We would like to express our sincere gratitude to director Steven for taking the time to answer our questions. Also special thanks goes to Keith Large, writer and producer.

Whole team of Liverpool Indie Awards is wishing you both the very best in all your future projects. We hope to see more of your exceptional work in the years to come. Thank you once again!

I was asked to direct “The Silent Treatment” by writer/producer Keith Large. Keith had created this compelling narrative which highlighted the poisonous nature of coercive control, and I was keen to bring his powerful story to life. You can always tell a great script when the visuals start popping into your head on the first read, and this was very much the case.

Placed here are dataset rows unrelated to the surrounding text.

S -6.366 1.183 8.429
S -12.493 4.847 8.423
S -8.366 4.752 8.384
S -4.176 4.864 8.398
S -14.555 8.399 8.406
S -10.468 8.392 8.422
S -6.201 8.391 8.409
S -2.134 8.401 8.399
Sr -8.317 7.236 10.141
Sr -6.239 3.623 10.175
Sr -4.164 7.215 10.171

One S vacancy (Ca12Pb4S31Sr16, charge +1, atomic moments summing to 0.2 μB), loosely relaxed in r2SCAN+rVV10:
63
Lattice="-8.3329 -4.811 6.7842 0 9.6219 6.7842 -8.3329 4.811 -6.7842" pbc="T T T"
Sr -10.418 6 -3.39
Sr -8.273 9.587 -3.338
S -2.132 1.215 -1.665
S -10.37 8.46 -1.668
S -8.349 11.969 -1.671
S -14.549 1.238 -1.646
S -10.464 1.23 -1.638
S -6.201 1.232 -1.645
S -12.513 4.764 -1.644
S -8.328 4.815 -1.615
S -4.15 4.756 -1.623
S -6.22 8.402 -1.584
Ca -2.092 3.492 -0.08
Ca -12.5 0.006 -0.01
Ca -10.421 3.605 -0.01
Ca -6.257 3.605 -0.005
Pb -12.479 7.207 0.008
Ca -8.332 7.202 0.011
Pb -4.09 7.171 0.071
S -12.507 2.41 1.611
S -4.146 2.428 1.603
S -8.335 2.461 1.635
S -10.38 5.995 1.628
S -6.285 5.987 1.636
S -8.332 9.622 1.594
Sr -14.572 1.187 3.389
Sr -10.419 1.204 3.38
Sr -6.254 1.188 3.366
Sr -12.481 4.812 3.388
Sr -8.349 4.823 3.369
Sr -4.209 4.795 3.414
Sr -14.574 8.428 3.392
Sr -10.419 8.431 3.388
Sr -6.261 8.425 3.387
Sr -2.093 8.466 3.412
Sr -12.494 12.025 3.389
Sr -8.344 12.023 3.389
S -6.284 3.645 5.118
S -8.335 7.161 5.139
S -4.154 7.21 5.143
S -8.358 0.015 5.207
S -10.362 3.623 5.158
S -12.502 7.212 5.168
Ca -8.239 2.473 6.703
Ca -6.251 -1.202 6.782
Ca -14.57 6.021 6.795
Ca -10.419 6.023 6.777
Ca -6.25 6.036 6.78
Ca -2.085 6.015 6.786
Pb -16.647 9.607 6.79
Pb -8.341 9.627 6.772
Ca -4.184 9.611 6.782
S -8.359 -2.322 8.422
S -6.338 1.186 8.42
S -8.345 4.784 8.385
S -12.496 4.858 8.419
S -4.174 4.865 8.408
S -14.549 8.398 8.413
S -10.465 8.394 8.419
S -6.201 8.391 8.415
S -2.132 8.398 8.409
Sr -8.324 7.228 10.149
Sr -12.517 7.226 10.154

One Sr vacancy (Ca12Pb4S32Sr15, charge -2), relaxed in r2SCAN+rVV10:
63
Lattice="-8.3329 -4.811 6.7842 0 9.6219 6.7842 -8.3329 4.811 -6.7842" pbc="T T T"
Sr -6.27 6.025 -3.384
S -6.224 1.222 -1.663
S -2.109 1.222 -1.664
S -4.166 4.751 -1.672
S -6.303 8.466 -1.673
S -14.533 1.227 -1.639
S -10.466 1.228 -1.64
S -12.499 4.764 -1.636
S -8.343 4.795 -1.636
S -10.327 8.409 -1.556
S -8.337 11.974 -1.636
Ca -10.405 3.634 0
Ca -6.201 3.63 0.042
Ca -2.132 3.63 0.043
Ca -8.334 7.215 -0.006
Ca -6.264 10.797 -0.003
Pb -4.166 7.141 0.066
S -4.167 2.33 1.529
S -12.5 2.396 1.604
S -8.327 2.457 1.627
S -6.341 6.024 1.551
S -8.323 9.63 1.633
S -10.358 5.965 1.668
Sr -4.168 -2.389 3.389
Sr -10.396 1.216 3.4
Sr -6.198 1.292 3.393
Sr -2.134 1.294 3.394
Sr -12.498 4.81 3.388
Sr -8.233 4.81 3.389
Sr -0.102 4.807 3.392
Sr -6.193 8.33 3.389
Sr -2.138 8.328 3.389
Sr -10.401 8.404 3.38
Sr -8.331 12.026 3.387
Sr -4.168 12.004 3.391
S -8.321 -0.014 5.148
S -10.36 3.654 5.112
S -8.327 7.163 5.148
S -6.341 3.596 5.232
S -12.5 7.219 5.176
S -4.166 7.286 5.253
Pb -4.165 2.477 6.714
Ca -6.204 5.992 6.738
Ca -2.128 5.992 6.736
Ca -6.262 -1.177 6.783
Ca -8.334 2.403 6.78
Ca -10.401 5.986 6.779
Ca -12.498 9.62 6.779
Pb -8.299 9.619 6.783
Ca -4.166 9.621 6.779
Pb -0.035 9.62 6.782
S -10.324 1.214 8.334
S -8.337 -2.354 8.411
S -8.345 4.82 8.416
S -12.498 4.857 8.412
S -4.166 4.869 8.447
S -14.529 8.394 8.418
S -10.47 8.392 8.42
S -6.221 8.401 8.443
S -2.113 8.401 8.446
S -6.307 1.155 8.451
Sr -6.266 3.595 10.164
Sr -8.332 7.215 10.172

One Sr vacancy (Ca12Pb4S32Sr15, charge -1, atomic moments summing to 0.7 μB), relaxed in r2SCAN+rVV10:
63
Lattice="-8.3329 -4.811 6.7842 0 9.6219 6.7842 -8.3329 4.811 -6.7842" pbc="T T T"
Sr -6.268 6.012 -3.399
S -6.218 1.222 -1.669
S -2.114 1.221 -1.666
S -4.168 4.779 -1.653
S -14.527 1.229 -1.641
S -10.472 1.228 -1.638
S -12.5 4.789 -1.611
S -8.342 4.804 -1.635
S -6.292 8.439 -1.644
S -8.341 11.962 -1.637
S -10.349 8.389 -1.53
Ca -12.5 -0.002 0.001
Ca -4.167 0 0.002
Pb -0.035 0.001 -0.004
Ca -10.396 3.619 -0.011
Ca -6.204 3.606 0.03
Ca -2.129 3.607 0.028
Ca -8.333 7.215 0.001
Ca -6.265 10.809 0.002
Pb -4.167 7.142 0.065
S -4.166 2.34 1.53
S -6.312 6.039 1.523
S -12.498 2.409 1.607
S -8.327 2.469 1.638
S -10.377 5.987 1.638
S -8.321 9.633 1.628
Sr -4.164 -2.382 3.389
Sr -10.397 1.199 3.387
Sr -6.193 1.277 3.378
Sr -2.14 1.275 3.379
Sr -12.501 4.81 3.391
Sr -8.223 4.813 3.389
Sr -0.108 4.813 3.39
Sr -6.2 8.339 3.399
Sr -2.132 8.341 3.398
Sr -10.391 8.417 3.39
Sr -8.335 12.026 3.391
Sr -4.164 12.009 3.387
S -8.32 -0.008 5.148
S -10.373 3.628 5.138
S -8.327 7.151 5.147
S -12.498 7.216 5.17
S -4.165 7.287 5.247
S -6.316 3.577 5.257
Pb -4.166 2.481 6.714
Ca -6.2 6.011 6.748
Ca -6.269 -1.192 6.776
Ca -8.333 2.404 6.785
Ca -10.4 5.997 6.788
Ca -2.132 6.011 6.75
Pb -8.297 9.623 6.781
S -10.354 1.229 8.306
S -8.341 -2.342 8.422
S -6.289 1.177 8.422
S -12.501 4.83 8.396
S -8.343 4.822 8.412
S -4.168 4.841 8.438
S -14.531 8.387 8.417
S -10.467 8.389 8.415
S -6.223 8.395 8.446
S -2.11 8.396 8.444
Sr -6.275 3.603 10.175
Sr -8.335 7.215 10.175

One Ca vacancy (Ca11Pb4S32Sr16, charge -2), relaxed in r2SCAN+rVV10:
63
Lattice="-8.3329 -4.811 6.7842 0 9.6219 6.7842 -8.3329 4.811 -6.7842" pbc="T T T"
Sr -10.4 5.995 -3.405
Sr -12.502 2.366 -3.316
S -10.368 1.279 -1.675
S -4.161 4.762 -1.654
S -6.172 1.231 -1.645
S -2.158 1.234 -1.647
S -12.495 4.782 -1.646
S -8.322 4.838 -1.608
S -10.371 8.446 -1.649
S -6.306 8.417 -1.637
S -8.339 11.962 -1.636
Pb -16.559 0.001 0
Ca -4.162 -0.001 -0.001
Ca -14.545 3.561 -0.004
Ca -10.446 3.559 -0.001
Ca -6.251 3.605 -0.034
Pb -12.496 7.209 0.029
Ca -8.329 7.215 -0.001
Ca -10.41 10.827 0.025
S -4.166 2.414 1.612
S -12.499 2.512 1.648
S -8.319 2.47 1.633
S -10.355 6.014 1.631
S -6.29 5.981 1.648
S -8.344 9.593 1.607
S -6.292 13.153 1.666
Sr -14.542 1.175 3.296
Sr -10.452 1.181 3.295
Sr -6.259 1.182 3.383
Sr -16.65 4.811 3.391
Sr -12.494 4.812 3.392
Sr -8.349 4.811 3.391
Sr -4.161 4.809 3.391
Sr -6.26 8.436 3.397
Sr -8.327 12.028 3.389
Sr -14.54 8.441 3.485
Sr -10.454 8.438 3.488
S -6.29 -3.535 5.114
S -10.355 3.607 5.15
S -6.29 3.639 5.134
S -12.499 7.111 5.136
S -8.319 7.151 5.147
S -8.343 0.028 5.174
S -4.165 7.207 5.168
Ca -10.408 -1.208 6.755
Pb -12.498 2.412 6.754
Ca -8.329 2.405 6.783
Ca -6.253 6.016 6.813
Ca -14.549 6.057 6.785
Ca -10.448 6.061 6.781
Pb -8.435 9.62 6.784
S -8.338 -2.341 8.418
S -10.372 1.172 8.428
S -6.305 1.2 8.418
S -12.495 4.839 8.428
S -8.321 4.782 8.392
S -4.162 4.859 8.436
S -6.171 8.388 8.423
S -2.157 8.384 8.427
S -10.373 8.343 8.454
Sr -12.5 7.257 10.095
Sr -10.4 3.623 10.184
Sr -8.327 7.217 10.174

One Ca vacancy (Ca11Pb4S32Sr16, charge -1, atomic moments summing to 0.7 μB), relaxed in r2SCAN+rVV10:
63
Lattice="-8.3329 -4.811 6.7842 0 9.6219 6.7842 -8.3329 4.811 -6.7842" pbc="T T T"
Sr -10.406 6.006 -3.392
Sr -12.499 2.351 -3.297
S -4.162 4.754 -1.667
S -6.189 1.215 -1.624
S -2.139 1.217 -1.627
S -10.342 1.251 -1.635
S -12.494 4.764 -1.649
S -8.322 4.83 -1.614
S -10.37 8.449 -1.647
S -6.309 8.422 -1.639
S -8.344 11.988 -1.618
Pb -8.426 -0.001 0
Ca -14.545 3.579 0.012
Ca -10.448 3.578 0.016
Ca -6.245 3.618 -0.027
Pb -12.497 7.208 0.03
Ca -8.329 7.216 -0.002
Ca -10.415 10.814 0.021
S -8.314 2.443 1.614
S -4.166 2.413 1.61
S -12.499 2.511 1.648
S -10.352 6.011 1.633
S -6.291 5.978 1.646
S -8.343 9.6 1.612
S -6.318 13.179 1.633
Sr -14.543 1.196 3.308
Sr -10.451 1.198 3.305
Sr -6.254 1.193 3.395
Sr -16.652 4.81 3.39
Sr -12.495 4.811 3.391
Sr -8.346 4.81 3.391
Sr -4.161 4.811 3.39
Sr -6.254 8.426 3.386
Sr -8.329 12.026 3.39
Sr -14.542 8.424 3.473
Sr -10.452 8.422 3.476
S -6.317 -3.56 5.148
S -10.352 3.609 5.146
S -6.291 3.641 5.134
S -12.498 7.11 5.135
S -8.342 0.02 5.169
S -8.314 7.178 5.167
S -4.165 7.208 5.171
Ca -10.415 -1.193 6.76
Pb -12.499 2.413 6.752
Ca -8.329 2.405 6.782
Ca -14.546 6.042 6.769
Ca -10.449 6.042 6.765
Ca -6.246 6 6.807
Pb -16.567 9.621 6.782
Ca -4.162 9.621 6.782
S -8.344 -2.367 8.399
S -10.369 1.169 8.427
S -6.309 1.198 8.421
S -8.322 4.79 8.395
S -12.496 4.857 8.43
S -4.162 4.867 8.449
S -10.343 8.368 8.417
S -6.19 8.405 8.403
S -2.141 8.401 8.408
Sr -12.498 7.27 10.079
Sr -10.406 3.612 10.172
Sr -8.329 7.215 10.175

One interstitial S atom (Ca12Pb4S33Sr16, charge -2), relaxed in r2SCAN+rVV10:
65
Lattice="-8.3329 -4.811 6.7842 0 9.6219 6.7842 -8.3329 4.811 -6.7842" pbc="T T T"
Pb -8.33 4.811 -6.769
Sr -6.239 6.023 -3.338
S -4.168 4.698 -1.658
S -8.386 4.776 -1.673
S -6.346 8.474 -1.66
S -14.53 1.231 -1.646
S -10.467 1.23 -1.643
S -6.202 1.242 -1.645
S -2.129 1.24 -1.644
S -12.498 4.749 -1.646
S -10.355 8.442 -1.646
S -8.325 11.967 -1.646
Ca -12.499 0.001 -0.001
Pb -8.332 -0.001 0.014
Ca -4.166 -0.002 0.045
Ca -14.578 3.605 0.001
Ca -10.419 3.605 0
Ca -6.283 3.581 -0.035
Pb -12.499 7.211 0.017
Ca -8.376 7.202 -0.039
Ca -10.418 10.826 0.045
Pb -4.166 7.212 0.102
S -6.602 5.817 1.42
S -12.497 2.401 1.618
S -8.372 2.407 1.634
S -4.166 2.374 1.593
S -10.436 5.978 1.635
S -8.357 9.635 1.591
S -6.247 -1.205 1.698
S -12.498 9.622 1.699
S -10.417 13.227 1.698
S -4.161 7.201 2.675
Sr -10.426 1.208 3.449
Sr -6.253 1.213 3.383
Sr -2.078 1.213 3.382
Sr -4.168 4.684 3.428
Sr -12.501 4.792 3.447
Sr -8.342 4.804 3.362
Sr -10.404 8.411 3.383
Sr -6.345 8.474 3.421
Sr -8.322 12.019 3.383
S -8.276 -0.035 5.111
S -6.308 3.63 5.14
S -10.319 3.664 5.123
S -8.342 7.156 5.14
S -12.497 7.276 5.111
S -4.167 7.217 5.641
Ca -10.381 -1.232 6.746
Ca -8.288 2.391 6.744
Ca -14.59 6.054 6.745
Ca -10.409 6.052 6.748
Ca -6.248 6.015 6.828
S -10.058 1.001 8.2
S -12.502 5.208 8.21
S -8.293 -2.404 8.419
S -6.229 1.168 8.419
S -8.306 4.824 8.377
S -14.561 8.449 8.421
S -10.437 8.45 8.419
Sr -8.319 -0.008 10.146
Sr -12.497 7.227 10.147
Sr -6.256 3.599 10.167
Sr -10.316 3.669 10.203
Sr -8.343 7.211 10.167
Sr -4.165 7.214 10.156

One interstitial Sr atom (Ca12Pb4S32Sr17, charge +2), loosely relaxed in r2SCAN+rVV10:
65
Lattice="-8.3329 -4.811 6.7842 0 9.6219 6.7842 -8.3329 4.811 -6.7842" pbc="T T T"
Sr -8.317 2.429 -3.357
Sr -4.18 2.413 -3.397
Sr -6.26 6.002 -3.391
S -14.548 1.23 -1.65
S -10.227 8.44 -1.742
S -10.473 1.23 -1.648
S -6.217 1.22 -1.645
S -2.139 1.22 -1.646
S -12.509 4.706 -1.599
S -8.373 4.819 -1.611
S -4.178 4.763 -1.626
S -6.299 8.448 -1.635
Ca -6.302 3.596 -0.063
Ca -4.178 0.038 -0.013
Pb -8.396 0.07 -0.004
Ca -14.628 3.522 0.002
Ca -10.394 3.52 0.006
Ca -8.327 7.231 -0.044
Ca -10.061 11.092 0.099
Pb -12.507 6.643 0.172
S -12.515 2.402 1.609
S -4.178 2.391 1.563
S -8.344 2.454 1.633
S -10.427 5.93 1.623
S -6.397 6.021 1.575
S -8.319 9.64 1.609
S -6.224 -1.167 1.676
S -2.132 -1.168 1.675
S -12.507 9.749 1.831
Sr -4.176 4.894 2.894
Sr -8.402 4.83 3.348
Sr -8.373 -2.382 3.428
Sr -4.177 -2.361 3.418
Sr -10.435 1.192 3.391
Sr -6.277 1.224 3.369
Sr -2.079 1.226 3.37
Sr -10.432 8.44 3.396
Sr -6.283 8.446 3.363
Sr -12.507 4.757 3.457
S -6.467 3.625 5.037
S -16.604 7.197 5.092
S -12.511 7.218 5.147
S -8.417 7.196 5.094
S -4.178 7.269 5.13
S -8.319 0.008 5.171
S -10.388 3.635 5.152
Sr -4.183 4.649 5.975
Ca -10.387 -1.215 6.72
Ca -8.358 2.419 6.739
Pb -12.512 2.463 6.709
Pb -8.295 -4.744 6.781
Ca -14.53 6.035 6.782
Ca -10.492 6.034 6.782
Ca -12.512 9.614 6.788
Ca -6.631 6.289 6.886
S -8.345 -2.354 8.416
S -6.26 1.115 8.411
S -10.291 1.212 8.356
S -8.369 4.829 8.392
S -12.511 4.859 8.424
S -14.553 8.398 8.416
S -10.469 8.397 8.418
Sr -8.291 0.016 10.136
Sr -10.408 3.636 10.147
Sr -6.255 3.632 10.177

One interstitial Sr atom (Ca12Pb4S32Sr17, charge +1, atomic moments summing to 0.4 μB), loosely relaxed in r2SCAN+rVV10:
65
Lattice="-8.3329 -4.811 6.7842 0 9.6219 6.7842 -8.3329 4.811 -6.7842" pbc="T T T"
Sr -8.315 2.436 -3.362
S -10.176 8.434 -1.754
S -6.203 1.21 -1.652
S -2.156 1.209 -1.651
S -4.179 4.772 -1.65
S -6.278 8.481 -1.662
S -14.556 1.263 -1.64
S -10.467 1.263 -1.638
S -8.354 4.832 -1.624
Ca -6.291 3.603 -0.066
Ca -12.512 0.016 -0.009
Ca -4.179 0.009 -0.005
Pb -8.392 0.072 -0.006
Ca -10.421 3.589 0.003
Ca -8.297 7.247 -0.031
Ca -10.117 11.054 0.081
Pb -12.509 6.32 0.307
S -4.176 2.401 1.545
S -12.514 2.403 1.599
S -8.35 2.477 1.613
S -6.336 6.016 1.57
S -8.297 9.668 1.609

I suggested to Keith to strip the script of dialogue, so that the film literally strips the female protagonist of her voice. I worked closely with the actors so that the smallest of emotions would become very apparent, as it is a natural reaction to over emulate if you lose the power of dialogue. Luckily the wonderful cast all got this very quickly, and allowed the tale to breathe naturally. I also worked closely with our wonderful DOP Matt Holt to create a dynamism to scenes such as the climactic chase.

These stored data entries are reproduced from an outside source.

Cu 9.693 7.836 3.585
P 1.934 10.062 3.582
P 9.689 10.062 3.568
Cu 0.017 11.202 3.574
Cu 7.76 11.181 3.593
P 7.775 13.42 3.64
Cu 9.706 14.551 3.592
P 5.805 3.371 3.667
P 3.862 13.436 3.666
Y 1.901 5.581 5.627
Y 5.843 5.554 5.631
Y 3.882 8.975 5.629
Y 11.627 8.993 5.627
Y 1.988 12.31 5.63
Y 9.693 12.314 5.636
Y 5.793 12.352 5.596
Y 3.918 15.648 5.635
Y 7.707 15.67 5.597
Y 9.679 19.016 5.629
Y 7.752 8.944 5.675
Y 0.009 8.959 5.675
O 1.929 1.15 6.229
O 3.845 4.472 6.23
O 1.931 7.838 6.219
O 5.826 7.838 6.229
O 9.685 7.843 6.219
O 7.75 11.148 6.234
O 0.001 11.181 6.229
O 3.889 11.168 6.211
O 11.621 11.198 6.211
O 9.729 14.579 6.235
O 7.784 17.911 6.211
O 5.801 14.558 6.269
O 1.919 5.608 7.89
O 5.815 5.569 7.898
O 9.701 5.608 7.889
O 3.872 8.943 7.889
O 11.612 8.966 7.89
O 1.961 12.326 7.897
O 5.81 12.321 7.888
O 9.672 12.324 7.902
O 7.743 15.67 7.888
O 7.762 8.937 8.032
O 0.019 8.955 8.031
O 3.886 15.665 8.047
Y 1.9 1.126 8.452
Y 3.852 4.508 8.453
Y 1.97 7.818 8.461
Y 5.784 7.809 8.465
Y 9.723 7.817 8.461
Y 0.005 11.233 8.464
Y 3.891 11.184 8.474
Y 7.734 11.225 8.46
Y 11.619 11.2 8.484
Y 5.853 14.529 8.477
Y 9.654 14.552 8.461
Y 7.77 17.899 8.475
Li 3.86 2.248 10.22
Li 7.757 8.941 10.207
Li 0.012 8.958 10.207
P 1.907 3.376 10.545
P 5.807 10.052 10.534
P 9.707 16.807 10.531
P -0.001 0.01 10.558
P 5.826 3.364 10.627
Cu 1.923 5.605 10.582
Cu 5.813 5.589 10.576
Cu 9.697 5.605 10.58
P 3.87 6.711 10.558
P 7.75 6.701 10.591
Cu 3.873 8.947 10.579
Cu 11.617 8.964 10.58
P 1.949 10.083 10.59
P 9.687 10.083 10.59
Cu 1.94 12.317 10.575
Cu 5.812 12.283 10.62
Cu 9.684 12.317 10.587
P 3.874 13.417 10.623
P 7.742 13.438 10.598
P 11.62 13.431 10.591
Cu 7.777 15.687 10.627
Y 5.72 14.596 12.478
Y 1.913 1.137 12.657
Y 3.851 4.488 12.657
Y 7.78 4.532 12.709
Y 5.837 7.832 12.672
Y 9.667 7.847 12.653
Y 1.919 7.85 12.652
Y 3.841 11.146 12.707
Y 7.774 11.126 12.661
Y 0.012 11.175 12.672
Y 11.617 11.201 12.71
Y 9.766 14.567 12.662
O 3.7 2.338 13.179
O 7.75 8.909 13.238
O 0.042 8.98 13.238
O 5.8 11.998 13.23
O 8.038 15.847 13.234
O 1.887 5.61 13.262
O 5.82 5.598 13.272
O 3.881 8.927 13.267
O 11.593 8.992 13.262
O 1.939 12.307 13.271
O 9.712 12.301 13.266
O 9.721 19.042 13.267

Keith as producer made my life very easy by prepping the locations andĀ filming dates. So I then worked hard on creating a detailed shot list and production schedules, with final sign off from Keith. Keith’s excellent producing skills helped bond the production team, and actors and crew enjoyed socialising together after the shoot which helped us to bond. We were lucky with such an enthusiastic cast, who had a vested interest to bring the powerful story to life.

The weather during the climactic chase scene, with very wet conditions on a February day created some challenges! But this enabled the team to think “out of the box”, and some of the film’s most powerful images arose from the need to improvise.

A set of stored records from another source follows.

Relaxed point defects in Nb9Mn2Ge8 (Pnma)

Each is one defect in a periodic cell, named by the atoms that it adds and removes. Nearby atoms may have rearranged, and its site needn't be the most stable one. Unless it was free, the lattice is the bulk crystal's, which may come from another functional.

One Mn vacancy (Ge64Mn15Nb72, net moment 3.2 μB), relaxed in r2SCAN:
151
Lattice="0 -10.5878 0 -13.9951 -10.5878 0 0 -21.1755 -16.8344" pbc="T T T"
Nb -1.708 -30.44 -16.756
Nb -1.719 -25.146 -16.769
Ge -7.829 -35.734 -16.509
Ge -7.9 -30.44 -16.41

I am really happy with the scenes filmed in the salon, which in real life is owned by our wonderful leading lady, Rita Jagpal-Mohan. I felt these scenes showcased the bond between our female characters including wonderful performances from Rita, Hari Flanagan and Roma Malik, only to be rudely interrupted by the villain of the piece, so naturally played by Jeff Tideswell.

There are moments in the edit where I feel we could have got some extra shots for coverage. But we had budget and time limitations, and the nature of shooting primarily outdoors mitigated this. I also learnt the importance of stills photography, as we were blessed with two talented crew members who captured some wonderful moments which helped with publicity.

I am very proud of “The Silent Treatment” and the message it gives about not living in fear from domestic violence and gaining help. I am also very happy with my latest short documentary “The Spirits of Penge” which is now on YouTube and starting the film festival rounds. It’s a very creepy real life investigation into a house haunted by multiple ghosts, and we captured some inexplicable and frightening paranormal activity. This film is presented by Sarah Coombes, who played the waitress so well in “The Silent Treatment”.

To just “go for it”! Pick up a camera and see what happens. And always road test a film with an audience before release, and take onboard their feedback before the final edit.

We decided not to overdo rehearse the actors, so that their performances were fresh and natural. I also played some music before filming some of the scenes, which helped set the tone. For me it was important that, although the film has upsetting content, that it was a happy set. I am so glad to say that all of the cast pitched in with every element of behind the scenes work too, from being interviewed by local BBC news to preparing props.

I am very lucky that my uncle, Ian Lancefield, is a talented composer! I gave him notes and timings and a selection of stills, and he created the wonderful and atmospheric sound track, which was so key as we had no dialogue. The natural sounds were excellently captured by Matt Holt on location.

Before sending the final film to Keith Large for sign off, I tested the film on my parents, Brian and Kari. They are, believe it or not, the most truthful of critics. My mother is Scandinavian and has a brilliant habit of “saying it how it is”, and she gave me various notes on the pace of the edit, which really helped. This came to the fore especially in the car chase scene, where it was identified we needed to speed up the footage of the car chase, and increase the pace.